Survey Data

Reg No




Categories of Special Interest

Architectural, Social

Previous Name

Tully Coastguard Station

Original Use

Coastguard station

In Use As

Guest house/b&b


1870 - 1880


69167, 262741

Date Recorded


Date Updated



Freestanding former coastguard station, built c.1875, comprising three separate buildings. Seven-bay two-storey main block has two-stage tower attached to south-west corner, and cat-slide returns to rear with recent single-storey glazed infilling between returns. Renovated 1990 and now in use as holiday accommodation. Hipped artificial slate roof having red brick and rendered chimneystacks and replacement uPVC rainwater goods. Painted rendered walls with rendered plinth throughout having exposed rubble limestone plinth with chamfered granite capping to front and side elevations. Machicolations/oriel windows to south end of front elevation and east end of south elevation with channelled rendered walls supported on decorative rendered corbels with camber-arch and chamfered details. Square-headed window openings to first floor of front and rear elevations having red-brick voussoirs, having granite sills to front elevation and concrete elsewhere. Segmental-headed window openings to ground floor having replacement timber windows, channelled render surrounds and red tile sills. Square-headed window openings to machicolations with replacement timber windows. Segmental-headed door openings having replacement battened timber doors with channelled render surrounds, granite steps to rear elevation of tower, double-leaf timber glazed doors with concrete steps to rear elevation. Tower has pyramidal replacement slate roof, painted rendered walls to first stage, red brick walls to upper stage with red brick stretcher bond string courses, corbels to lower course, dog-tooth band to upper course, and red brick parapet wall with concrete coping. Round-headed window openings to tower having red-brick voussoirs and sills with replacement timber windows. Three buildings located to rear. Rubble-stone boundary walls and piers with rendered coping. Recent two-storey houses to north and south mimic original building.

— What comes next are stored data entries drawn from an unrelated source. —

Estimates from a network trained on simulations (not calculations)

- LuCa<sub>7</sub> (Fm-3m, no. 225): ML-r²SCAN reflectance (λ = 450 nm) 64 %
- Rh3Fe8Mn (R3m): ML-r²SCAN degree of spin polarization of the current 60 %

Approximate values from a learned model for real and hypothetical materials (not calculations)

Within ML-r2SCAN+rVV10, the (001) surface plane of BiGaCl4 [C2/c] is found to have a VBM depth below vacuum of 7.0 eV.
the W(100) (Im-3m)/Nb(111) (Im-3m) interface was studied in ML-r2SCAN+rVV10 (remark: this method failed a lab check), where its work of separation (WoS) equals 6.1 J/m2.
Within ML-hybrid DFT (HSE06), Eu3FeP3 [Pnma] is found to have an estimated bandgap of 0.0 eV.
Within ML-DFT (r2SCAN), Mn3Pd4Pt8Rh [Pmmm] is found to have a free-carrier plasma frequency of 4.6 eV.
compound & symmetry & method & imaginary part of the dielectric constant due to interband transitions at 0.5 eV \\
\hline
intermetallic Zr4RuPd & P4/mmm, tetragonal & ML-r2SCAN & 71 \\
Y2Ru4Ge3Si & P4mm, tetragonal & ML-r2SCAN & 41.7 \\
intermetallic SrPd2GaCu & P4/nmm, tetragonal & ML-r2SCAN & 75 \\
ZnCu6Ag2Pd2 & Cmce & ML-r2SCAN & 83 \\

This mid-nineteenth-century coastguard station is situated in a prominent position overlooking the Atlantic Ocean. It would have been very important during the late nineteenth and early to mid-twentieth centuries as maritime activities were vital to the local community and the vastness of the ocean provided many routes for the smuggling of goods into the country. The design of the station is from a standard pattern found throughout the country. The building has been renovated and retains most of its original external historic fabric and details. The machicolations/oriel windows and granite sills and the red-brick walling to the observation tower enhance the aesthetic character of the building and add decorative qualities to what was a utilitarian structure.